4 Concluding Remarks

In this chapter, I proposed a set of principles for the design of cities. The structure of cities should:

  1. 1.

    Facilitate opportunities for opportunistic encounters to encourage out-of-domain analogical transfer of ideas

  2. 2.

    Cultivate complexity in form to induce the generation of frames of increasing number and novelty about the meaning of city forms

  3. 3.

    Embody cumulative cultural knowledge to inform and enhance future design iterations

The principles are based on a cognitive perspective on design thinking. The organization of cities has followed numerous theories with focus as disparate as economy, geometry, technology, and finance (Hall 1988). Cognitive design research may offer new ways of conceptualizing the organizing principles for the spatial organization of cities. Just as urban planning has started to respond to issues surrounding public health as a set of organizing principles for the spatial layout of cities (Saelens et al. 2003), perhaps cities can promote smarter and creative minds by responding to concepts from design thinking.

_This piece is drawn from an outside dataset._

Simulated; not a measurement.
{"film": "amorphous InGaZnO₄", "defect": "one added H", "series": "Added H atoms in amorphous InGaZnO₄, from site to site", "method": "Plane-wave PAW DFT in our DFT code, at the one k-point (¼, ¼, ¼) and at the film's own fixed lattice. r²SCAN found the structures, with the middle of a smooth cutoff at 330 eV in the searches and then at 540 eV. HSE06, DD-PBE0 and HISS are single points at those structures, at 510 eV. DD-PBE0 has 1/ε∞ = 0.276 of exact exchange, by the film's calculated ε∞, and HISS is a double range-separated hybrid. An even number of electrons was relaxed without spin, and then tested for a lower magnetic state in r²SCAN, but in the hybrids only at saddles with a narrow gap. \"HSE06, relaxed\" is no single point, but has each structure converged again in HSE06. At each charge DFT relaxed starting structures about the site, and for a full shell that stayed there a learned potential proposed more. The lowest form at the site was taken, which needn't be the lowest in the cell. Where hops were searched, it then settled, step by step, into any lower minimum that it reaches, with its electrons kept, over less than 0.2 eV or before any hop, and values are for the settled form unless they say otherwise. H was searched throughout one sphere, of radius 3.5 Å about an O, so its forms lie at different places. At +1 it's a hydroxyl. At −1 it was searched as H⁻ on metal, and separately as a hydroxyl beside two electrons that metals trap, and a level takes the lower of those in each method unless it says otherwise. That second search mostly began by drawing two metals together as the O between them made way. It had no learned potential, hops or settling, so how fast its form arises is unknown, and charge 0 wasn't started from it. A hop moves an O or H by over 1.5 Å to another site, or changes what an H is bonded to. It keeps any trapped electrons all the way, and in r²SCAN has a barrier back of at least 0.15 eV. Its barrier is r²SCAN's highest saddle over the start, with no zero-point energy or correction for images. Where it has several, another may be higher in a hybrid or with its zero-point energy, and so slower. Its end may fall further. A single hop may be undone, so these aren't the activation energies of diffusion. Climbing-image nudged elastic bands (NEBs) ran towards the likeliest neighbouring minima. A saddle was sought at each hump, and any that converged was relaxed down both sides, until saddles, or NEBs with no hump, joined the two ends. The lowest hops found are given, with each sort of end in turn. Rates are from harmonic transition-state theory with quantum modes, times Skodje and Truhlar's tunnelling factor for a parabolic barrier. A prefactor is the rate over exp(−barrier/kT), so it includes the zero-point energy, which the barrier leaves out. Every method's rate has r²SCAN's prefactor, in which any other mode within 15 cm⁻¹ of zero counts as 15. The modes are the whole cell's, at the lower cutoff. Structures and charges are r²SCAN's. In, Ga and Zn count as bonded to O within 2.65, 2.35 and 2.5 Å, and to H within 2.45, 2.2 and 2.25. A bond to O is broken or made if it passes that by 0.15 Å on both sides. Coordinates are in Å from the O, the vacant site, the H or the middle of two H.", "film's_making": "The film is modelled by 8 cubic, periodic and stoichiometric cells of 168 atoms, with no surface and no hydrogen of their own. A learned potential cooled each from a melt, at 10 K/ps from 1,900 to 700 K, at no pressure. r²SCAN relaxed the cells to zero pressure, though a cube keeps a shear stress of about 1 GPa, and aged them: it put a vacancy (neutral, and +2) or a proton at each O, or a hydride beside each metal atom, relaxed, undid that and relaxed again, and kept any form that was over 0.04 eV lower with no O–O or metal–metal bond. A wider search can still find lower ones. A sputtered or ALD film isn't made so, and its structure may differ.", "known_errors": "At 34 sites r²SCAN's search was repeated with twice the effort and another seed. Of their 50 lowest barriers, 37 stayed within 0.05 eV. The rest moved by a median of 24%, and three several-fold, mostly as the defect began in another form. At the full cutoff and with opposite finite differences, 12 hops' r²SCAN prefactors moved by 0.08 of a decade (root mean square; 20%), but the harmonic approximation itself wasn't tested. Converged again in cells eight times as large, in r²SCAN at the lower cutoff, 61 barriers moved by 0.10 eV (root mean square; 12% of their mean), and most where the defect rearranges the film widely. Nine more had saddles whose filled level lay over r²SCAN's conduction edge or within 0.3 eV of it, and at least four of those ionised. Even with their electrons kept at the defect, the nine fell by 25% on average (17% in HSE06 at those structures), and two by over 75%. At the same structures, 31 r²SCAN barriers differed in VASP by 0.05 eV (root mean square; 6%). Against the RPA at the same structures, 36 barriers of defects with H were on average 12% lower in r²SCAN, and 7 to 8% in HSE06 and DD-PBE0, while HISS's scattered by 12%. For 24 of bare vacancies, the root mean square difference was 5% in HSE06 and DD-PBE0, 10% in r²SCAN and 14% in HISS.", "lab_check": "We found no measurement of single hops in a film, or of H⁻'s, so only H⁺'s long-range diffusion was tested. For H⁺ in crystalline In₂O₃, HSE06's diffusivity at 450 °C was 6 times the measured one, within our bar of 30 times, but its activation energy was 44% (0.21 eV) too high, which misses our bar of 25%. In amorphous InGaZnO₄, HSE06's diffusivity (a geometric mean of eight cells) was off from four measured ones by a factor of 14 (from the logarithms' root mean square), within the bar of 30, being about 60 times too low at 100 °C and 9 times too high at 400. Its activation energy was 61% (0.49 eV) over the slope through those four, which misses the bar of 25%, and the other methods' were 52 to 73% over. The four are from one study, by way of a later paper's figure, of films rich in H whose ratio we took to be 1:1:1, and don't lie on one line: deuterium's slope up to 200 °C is 0.89 eV, and H's from 300 °C is 1.29. In crystalline ZnO, where we set no bar as measured slopes disagree, HSE06's diffusivity at 300 °C was about 85 times two measured ones, which traps may lower. Models of films' anneals and transistors' drift that were built on like calculations have missed their tests against measurements.", "cell": {"atoms": "In24 Ga24 Zn24 O96", "side_Å": 12.92, "film's_density_g/cm³": 5.84}, "site": "cell 3, site 145, an O that was chosen at random, apart from its cell's others", "charges": [{"charge": "+1", "start": {"hydrogen_is": "a hydroxyl", "hydrogen": [{"nearest_O_Å": 0.978, "next_O_Å": 2.25, "between_those_O_Å": 3.1, "nearest_O's_metals": "Ga at 1.93 Å (4 O), Ga at 1.95 Å (5 O)", "Bader_charge_e": 0.62}]}, "search": "18 relaxations at neighbouring places, 24 NEBs and 28 saddles", "hops": [{"hop": "the proton moves to another O", "saddles_on_the_way": 1, "H_moves_Å": [1.15], "film's_change": {"furthest_move": "Zn by 0.38 Å", "bonds_made": "1 Zn–O"}, "saddle": {"its_unstable_mode_moves_most": "H", "hydrogen": [{"nearest_O_Å": 1.24, "next_O_Å": 1.28, "between_those_O_Å": 2.51, "nearest_O's_metals": "Ga at 1.87 Å (4 O), Ga at 2.11 Å (5 O), In at 2.23 Å (6 O)", "Bader_charge_e": 0.62}], "atoms_within_3.5_Å_of_the_moving_H_xyz": "H 0.00 0.00 0.00; O 0.99 0.20 -0.71; O -0.99 -0.05 0.80; Ga -0.15 0.85 2.22; Ga 0.29 0.62 -2.40; O 0.63 -2.46 -0.37; O 1.68 0.81 2.00; Ga 2.16 -1.55 -0.86; Ga -2.19 -1.43 1.39; Zn -1.08 -2.42 -1.41; O -0.60 2.18 -2.00; In 2.66 1.50 0.00; O -0.47 -1.02 -2.86; O -0.54 2.63 1.83; O -0.72 -2.48 2.25; O 3.42 -0.50 0.12", "imaginary_wavenumber_cm⁻¹": 1151}, "end": {"hydrogen_is": "a hydroxyl", "hydrogen": [{"nearest_O_Å": 0.985, "next_O_Å": 2.03, "between_those_O_Å": 3.01, "nearest_O's_metals": "Ga at 1.90 Å (4 O), Ga at 2.20 Å (5 O), In at 2.22 Å (6 O)", "Bader_charge_e": 0.62}]}, "end_over_the_start_eV": {"r²SCAN": 0.21, "HSE06": 0.24, "DD-PBE0": 0.25, "HISS": 0.29, "HSE06, relaxed": 0.24}, "barrier_eV": {"r²SCAN": 0.49, "HSE06": 0.53, "DD-PBE0": 0.55, "HISS": 0.64, "HSE06, relaxed": 0.53}, "barrier's_range_across_methods": {"eV": 0.15, "percent_of_their_mean": 28}, "zero-point_change_eV": -0.14, "rates": {"100 °C": {"prefactor_THz": 1200.0, "log10_of_the_rate_per_second": {"r²SCAN": 8.5, "HSE06": 8.0, "DD-PBE0": 7.7, "HISS": 6.5, "HSE06, relaxed": 8.0}, "range_in_decades": 2.0, "H's_rate_over_D's": 5.5}, "250 °C": {"prefactor_THz": 270.0, "log10_of_the_rate_per_second": {"r²SCAN": 9.8, "HSE06": 9.4, "DD-PBE0": 9.1, "HISS": 8.3, "HSE06, relaxed": 9.4}, "range_in_decades": 1.5, "H's_rate_over_D's": 3.3}, "400 °C": {"prefactor_THz": 130.0, "log10_of_the_rate_per_second": {"r²SCAN": 10.5, "HSE06": 10.2, "DD-PBE0": 10.0, "HISS": 9.3, "HSE06, relaxed": 10.2}, "range_in_decades": 1.1, "H's_rate_over_D's": 2.6}}}, {"hop": "the proton moves to another O", "saddles_on_the_way": 2, "H_moves_Å": [3.5], "film's_change": {"furthest_move": "O by 0.55 Å", "move_over_0.5_Å": "1 O", "bonds_broken": "1 Ga–O"}, "saddle": {"its_unstable_mode_moves_most": "H", "hydrogen": [{"nearest_O_Å": 1.14, "next_O_Å": 1.31, "between_those_O_Å": 2.42, "nearest_O's_metals": "Ga at 1.90 Å (5 O), Zn at 2.02 Å (4 O), Ga at 2.19 Å (5 O)", "Bader_charge_e": 0.61}], "atoms_within_3.5_Å_of_the_moving_H_xyz": "H 0.00 0.00 0.00; O -0.61 0.75 0.61; O 1.00 -0.64 -0.55; Zn 0.19 1.90 -0.86; Ga 0.29 -2.30 -0.14; Ga 2.37 0.08 0.50; Ga -0.21 -0.45 2.39; O -0.64 -2.05 1.50; O -1.65 -1.85 -0.95; O 1.65 -0.26 2.22; O 2.04 1.90 0.15; Ga -2.37 1.27 1.07; O -0.92 1.35 -2.39; In -1.98 -0.56 -2.62; O -1.85 0.44 2.84", "imaginary_wavenumber_cm⁻¹": 541}, "end": {"hydrogen_is": "a hydroxyl", "hydrogen": [{"nearest_O_Å": 0.983, "next_O_Å": 1.9, "between_those_O_Å": 2.87, "nearest_O's_metals": "Ga at 1.90 Å (5 O), Zn at 2.01 Å (5 O), Ga at 2.32 Å (5 O)", "Bader_charge_e": 0.6}]}, "end_over_the_start_eV": {"r²SCAN": 0.48, "HSE06": 0.46, "DD-PBE0": 0.46, "HISS": 0.46, "HSE06, relaxed": 0.45}, "barrier_eV": {"r²SCAN": 0.68, "HSE06": 0.69, "DD-PBE0": 0.7, "HISS": 0.73, "HSE06, relaxed": 0.69}, "barrier's_range_across_methods": {"eV": 0.05, "percent_of_their_mean": 7}, "zero-point_change_eV": -0.1, "rates": {"100 °C": {"prefactor_THz": 180.0, "log10_of_the_rate_per_second": {"r²SCAN": 5.1, "HSE06": 5.0, "DD-PBE0": 4.8, "HISS": 4.4, "HSE06, relaxed": 5.0}, "range_in_decades": 0.7, "H's_rate_over_D's": 3.3}, "250 °C": {"prefactor_THz": 68.0, "log10_of_the_rate_per_second": {"r²SCAN": 7.3, "HSE06": 7.2, "DD-PBE0": 7.1, "HISS": 6.8, "HSE06, relaxed": 7.2}, "range_in_decades": 0.5, "H's_rate_over_D's": 2.4}, "400 °C": {"prefactor_THz": 41.0, "log10_of_the_rate_per_second": {"r²SCAN": 8.5, "HSE06": 8.5, "DD-PBE0": 8.4, "HISS": 8.1, "HSE06, relaxed": 8.5}, "range_in_decades": 0.4, "H's_rate_over_D's": 2.0}}}, {"hop": "the proton moves to another O", "saddles_on_the_way": 1, "H_moves_Å": [2.3], "film's_change": {"furthest_move": "Zn by 0.38 Å", "bonds_broken": "1 Zn–O", "bonds_made": "1 Zn–O"}, "saddle": {"its_unstable_mode_moves_most": "H", "hydrogen": [{"nearest_O_Å": 1.206, "next_O_Å": 1.33, "between_those_O_Å": 2.52, "nearest_O's_metals": "Ga at 1.88 Å (5 O), Ga at 1.94 Å (4 O)", "Bader_charge_e": 0.61}], "atoms_within_3.5_Å_of_the_moving_H_xyz": "H 0.00 0.00 0.00; O 0.47 0.21 1.09; O -0.76 -0.44 -1.00; Ga -0.39 -1.26 1.90; Zn 1.01 -2.18 -0.97; O -2.34 -0.84 1.10; O -0.35 -2.67 0.59; In -2.68 0.56 -0.52; O -1.61 2.41 -0.32; Zn -0.38 -0.72 -2.92; Zn -0.54 2.70 1.27; O 1.57 -0.76 -2.48; Ga 1.69 1.03 2.36; Zn -0.42 2.30 -2.12; O 1.37 2.42 -1.61; Ga 2.33 0.91 -2.06; In -2.23 -2.42 -0.38; O 2.65 -2.10 0.06; O 3.33 0.55 -0.60", "imaginary_wavenumber_cm⁻¹": 1230}, "end": {"hydrogen_is": "a hydroxyl", "hydrogen": [{"nearest_O_Å": 0.972, "next_O_Å": 2.3, "between_those_O_Å": 3.22, "nearest_O's_metals": "Zn at 1.97 Å (4 O), In at 2.24 Å (6 O), In at 2.33 Å (6 O)", "Bader_charge_e": 0.58}]}, "end_over_the_start_eV": {"r²SCAN": 0.14, "HSE06": 0.15, "DD-PBE0": 0.15, "HISS": 0.16, "HSE06, relaxed": 0.15}, "barrier_eV": {"r²SCAN": 0.88, "HSE06": 0.94, "DD-PBE0": 0.96, "HISS": 1.07, "HSE06, relaxed": 0.94}, "barrier's_range_across_methods": {"eV": 0.19, "percent_of_their_mean": 20}, "zero-point_change_eV": -0.16, "rates": {"100 °C": {"prefactor_THz": 7700.0, "log10_of_the_rate_per_second": {"r²SCAN": 4.0, "HSE06": 3.2, "DD-PBE0": 2.9, "HISS": 1.4, "HSE06, relaxed": 3.2}, "range_in_decades": 2.6, "H's_rate_over_D's": 7.6}, "250 °C": {"prefactor_THz": 1200.0, "log10_of_the_rate_per_second": {"r²SCAN": 6.6, "HSE06": 6.1, "DD-PBE0": 5.8, "HISS": 4.8, "HSE06, relaxed": 6.0}, "range_in_decades": 1.8, "H's_rate_over_D's": 3.7}, "400 °C": {"prefactor_THz": 530.0, "log10_of_the_rate_per_second": {"r²SCAN": 8.1, "HSE06": 7.7, "DD-PBE0": 7.5, "HISS": 6.7, "HSE06, relaxed": 7.7}, "range_in_decades": 1.4, "H's_rate_over_D's": 2.7}}}]}, {"charge": "−1", "start": {"hydrogen_is": "H on metal", "hydrogen": [{"nearest_O_Å": 2.64, "its_metals": "Ga at 1.60 Å (3 O), Zn at 1.77 Å (3 O)", "Bader_charge_e": -0.43}]}, "search": "22 relaxations at neighbouring places, 24 NEBs and 36 saddles", "hops": [{"hop": "H moves among the metals", "saddles_on_the_way": 3, "at_the_highest": "a rearrangement on the way", "H_moves_Å": [1.82], "film's_change": {"furthest_move": "O by 1.66 Å", "move_over_0.5_Å": "4 O and 1 Zn", "bonds_broken": "1 In–O and 1 Ga–O", "bonds_made": "1 In–O, 1 Ga–O and 1 Zn–O"}, "saddle": {"its_unstable_mode_moves_most": "O", "hydrogen": [{"nearest_O_Å": 2.498, "its_metals": "Ga at 1.66 Å (3 O), Zn at 1.71 Å (3 O)", "Bader_charge_e": -0.41}], "moving_O's_metals": "Zn 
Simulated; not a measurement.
{"formula": "CaMgSn", "space_group": "Pnma", "property": "shifts of the vibrations at Γ with pressure", "method": {"name": "harmonic modes at Γ, from force constants by perturbation theory in r²SCAN, in cells with 2% less and more volume, with the shape and atoms relaxed", "program": "The DFT code, with our own scripts for the modes and their slopes", "known_error": "In our only test on a metal, Sb, the slope was nearly twice the measured one, while in 14 insulators without moments, half of 62 measured slopes, all under 10 cm⁻¹ per GPa, were met within 0.4."}, "notes": ["A Grüneisen parameter is −d ln ν/d ln V, and a slope is that times the frequency over the bulk modulus, both at zero pressure and 0 K.", "In our tests, two codes' Grüneisen parameters differed by up to 0.15 for lines above 170 cm⁻¹, and mostly by up to 0.4 for those from 90 to 150, and none under 90 was compared. For a line near 90 cm⁻¹ that pressure softens fast, they were −5.9 and −4.4.", "In our tests on 20 non-magnetic metals in r²SCAN, 1.5 times the k-points along each axis changed the highest line's Grüneisen parameter by 3% or less in 18, and by 10 and 14% in the other two.", "The k-points can move a metal's low modes far: in our tests a denser mesh raised one by half in one metal, and made a large imaginary one real in another.", "The values leave out spin–orbit coupling."], "caution": "Some of these results are doubtful; see the notes after them.", "values": {"highest_mode_slope_cm-1_per_GPa": 7.7, "highest_mode_gruneisen_parameter": 1.35, "least_gruneisen_parameter_of_modes_from_50_cm-1": 0.5, "modes": [{"frequency_cm-1": 67, "symmetry": "Ag", "allowed_in": "Raman", "gruneisen_parameter": 0.5, "slope_cm-1_per_GPa": 0.8, "kinetic_energy_and_motion": "Sn 82%"}, {"frequency_cm-1": 82, "symmetry": "Au", "allowed_in": "neither Raman nor infrared", "gruneisen_parameter": 1.4, "slope_cm-1_per_GPa": 2.6, "kinetic_energy_and_motion": "Sn 88%"}, {"frequency_cm-1": 85, "symmetry": "B3g", "allowed_in": "Raman", "gruneisen_parameter": 1.3, "slope_cm-1_per_GPa": 2.5, "kinetic_energy_and_motion": "Sn 90%"}, {"frequency_cm-1": 87, "symmetry": "B1u", "allowed_in": "infrared", "gruneisen_parameter": 1.0, "slope_cm-1_per_GPa": 2.0, "kinetic_energy_and_motion": "Sn 84%"}, {"frequency_cm-1": 88, "symmetry": "B1g", "allowed_in": "Raman", "gruneisen_parameter": 0.8, "slope_cm-1_per_GPa": 1.6, "kinetic_energy_and_motion": "Sn 90%"}, {"frequency_cm-1": 92, "symmetry": "Ag", "allowed_in": "Raman", "gruneisen_parameter": 1.0, "slope_cm-1_per_GPa": 2.0, "kinetic_energy_and_motion": "Sn 87%"}, {"frequency_cm-1": 101, "symmetry": "B2g", "allowed_in": "Raman", "gruneisen_parameter": 0.9, "slope_cm-1_per_GPa": 2.0, "kinetic_energy_and_motion": "Sn 94%"}, {"frequency_cm-1": 103, "symmetry": "B3u", "allowed_in": "infrared", "gruneisen_parameter": 1.1, "slope_cm-1_per_GPa": 2.5, "kinetic_energy_and_motion": "Sn 73%, Ca 20%"}, {"frequency_cm-1": 119, "symmetry": "B2g", "allowed_in": "Raman", "gruneisen_parameter": 1.2, "slope_cm-1_per_GPa": 3.4, "kinetic_energy_and_motion": "Sn 92%"}, {"frequency_cm-1": 134, "symmetry": "Au", "allowed_in": "neither Raman nor infrared", "gruneisen_parameter": 2.0, "slope_cm-1_per_GPa": 6.1, "kinetic_energy_and_motion": "Ca 97%"}, {"frequency_cm-1": 135, "symmetry": "B3u", "allowed_in": "infrared", "gruneisen_parameter": 1.7, "slope_cm-1_per_GPa": 5.3, "kinetic_energy_and_motion": "Ca 73%, Sn 20%"}, {"frequency_cm-1": 137, "symmetry": "Ag", "allowed_in": "Raman", "gruneisen_parameter": 1.8, "slope_cm-1_per_GPa": 5.4, "kinetic_energy_and_motion": "Ca 85%"}, {"frequency_cm-1": 138, "symmetry": "B1g", "allowed_in": "Raman", "gruneisen_parameter": 1.8, "slope_cm-1_per_GPa": 5.6, "kinetic_energy_and_motion": "Ca 86%"}, {"frequency_cm-1": 139, "symmetry": "B1u", "allowed_in": "infrared", "gruneisen_parameter": 1.7, "slope_cm-1_per_GPa": 5.4, "kinetic_energy_and_motion": "Ca 70%, Sn 28%"}, {"frequency_cm-1": 145, "symmetry": "B3g", "allowed_in": "Raman", "gruneisen_parameter": 1.8, "slope_cm-1_per_GPa": 5.9, "kinetic_energy_and_motion": "Ca 98%"}, {"frequency_cm-1": 145, "symmetry": "B3u", "allowed_in": "infrared", "gruneisen_parameter": 1.7, "slope_cm-1_per_GPa": 5.6, "kinetic_energy_and_motion": "Ca 63%, Sn 31%"}, {"frequency_cm-1": 148, "symmetry": "B2u", "allowed_in": "infrared", "gruneisen_parameter": 2.0, "slope_cm-1_per_GPa": 6.8, "kinetic_energy_and_motion": "Ca 75%, Sn 25%"}, {"frequency_cm-1": 149, "symmetry": "Ag", "allowed_in": "Raman", "gruneisen_parameter": 1.2, "slope_cm-1_per_GPa": 3.9, "kinetic_energy_and_motion": "Ca 68%, Mg 25%"}, {"frequency_cm-1": 152, "symmetry": "B2g", "allowed_in": "Raman", "gruneisen_parameter": 1.9, "slope_cm-1_per_GPa": 6.4, "kinetic_energy_and_motion": "Ca 81%"}, {"frequency_cm-1": 158, "symmetry": "B1u", "allowed_in": "infrared", "gruneisen_parameter": 1.6, "slope_cm-1_per_GPa": 5.9, "kinetic_energy_and_motion": "Mg 42%, Ca 42%, Sn 16%"}, {"frequency_cm-1": 165, "symmetry": "B2g", "allowed_in": "Raman", "gruneisen_parameter": 1.4, "slope_cm-1_per_GPa": 5.1, "kinetic_energy_and_motion": "Ca 87%"}, {"frequency_cm-1": 183, "symmetry": "B3u", "allowed_in": "infrared", "gruneisen_parameter": 1.72, "slope_cm-1_per_GPa": 7.1, "kinetic_energy_and_motion": "Mg 79%"}, {"frequency_cm-1": 195, "symmetry": "B2g", "allowed_in": "Raman", "gruneisen_parameter": 1.36, "slope_cm-1_per_GPa": 6.0, "kinetic_energy_and_motion": "Mg 92%"}, {"frequency_cm-1": 207, "symmetry": "Ag", "allowed_in": "Raman", "gruneisen_parameter": 1.43, "slope_cm-1_per_GPa": 6.7, "kinetic_energy_and_motion": "Mg 72%, Ca 26%"}, {"frequency_cm-1": 217, "symmetry": "Au", "allowed_in": "neither Raman nor infrared", "gruneisen_parameter": 1.67, "slope_cm-1_per_GPa": 8.2, "kinetic_energy_and_motion": "Mg 87%"}, {"frequency_cm-1": 224, "symmetry": "B1u", "allowed_in": "infrared", "gruneisen_parameter": 1.3, "slope_cm-1_per_GPa": 6.6, "kinetic_energy_and_motion": "Mg 53%, Ca 45%"}, {"frequency_cm-1": 225, "symmetry": "B2u", "allowed_in": "infrared", "gruneisen_parameter": 1.47, "slope_cm-1_per_GPa": 7.5, "kinetic_energy_and_motion": "Mg 87%"}, {"frequency_cm-1": 230, "symmetry": "Ag", "allowed_in": "Raman", "gruneisen_parameter": 1.69, "slope_cm-1_per_GPa": 8.8, "kinetic_energy_and_motion": "Mg 89%"}, {"frequency_cm-1": 233, "symmetry": "B1g", "allowed_in": "Raman", "gruneisen_parameter": 1.64, "slope_cm-1_per_GPa": 8.7, "kinetic_energy_and_motion": "Mg 84%"}, {"frequency_cm-1": 235, "symmetry": "B3g", "allowed_in": "Raman", "gruneisen_parameter": 1.37, "slope_cm-1_per_GPa": 7.3, "kinetic_energy_and_motion": "Mg 91%"}, {"frequency_cm-1": 241, "symmetry": "B3u", "allowed_in": "infrared", "gruneisen_parameter": 1.35, "slope_cm-1_per_GPa": 7.4, "kinetic_energy_and_motion": "Mg 88%"}, {"frequency_cm-1": 247, "symmetry": "B1u", "allowed_in": "infrared", "gruneisen_parameter": 1.3, "slope_cm-1_per_GPa": 7.3, "kinetic_energy_and_motion": "Mg 80%, Ca 15%"}, {"frequency_cm-1": 250, "symmetry": "B2g", "allowed_in": "Raman", "gruneisen_parameter": 1.35, "slope_cm-1_per_GPa": 7.7, "kinetic_energy_and_motion": "Mg 81%, Ca 19%"}], "bulk_modulus_GPa": 44, "percent_change_of_axes_for_1_percent_of_volume": {"a": 0.36, "b": 0.28, "c": 0.36}}, "structure": {"cell": {"a": 7.869, "b": 4.694, "c": 8.748}, "sites": [["Ca", "4c", 0.019, 0.25, 0.1837], ["Mg", "4c", 0.1435, 0.25, 0.5634], ["Sn", "4c", 0.2663, 0.25, 0.8848]], "relaxed_in": "r²SCAN", "starting_structure": "a measured one from the Crystallography Open Database"}, "ground_state": {"method": "r²SCAN", "program": "dft", "energy_above_hull_meV_per_atom": 0, "magnetic_order": "none"}, "notes_on_the_results": {"notes": ["If it's really a metal, free electrons largely hide the infrared lines.", "A separate calculation of its harmonic spectrum, by frozen waves, found no imaginary mode at its own wavevectors.", "The remaining notes are on the crystal's structure and ground state.", "Learned potentials relaxed some other structures of this formula and put them higher, and DFT didn't calculate them, so one may still be lower.", "The ground state's bands, in r²SCAN, touch or overlap only slightly, and that functional can close a real gap."]}, "run_times": {"this_property": ["r²SCAN relaxation in a fixed cell, 6 runs (12 atoms, 280 k-points): from 15 s (3 steps) to 20 s (4 steps) on 16 vCPUs (AMD EPYC), summing to 1.8 min.", "r²SCAN DFPT Γ-point phonons with their ground state, 3 runs (12 atoms, 280 k-points): 14 to 16 min each on 16 vCPUs, summing to 45 min.", "Together these used 12 vCPU-hours."]}}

The neural resources of the human brain and the intellectual resources of cities may share more mechanisms for creativity and innovation than scale—a common factor of both urban agglomerations and computing power. Cities are specialized niches that we have created; they can promote our creativity by design rather than hinder it. Our creative brains have been wired to design increasingly sophisticated cities. Perhaps we should wire our cities to produce increasingly creative minds.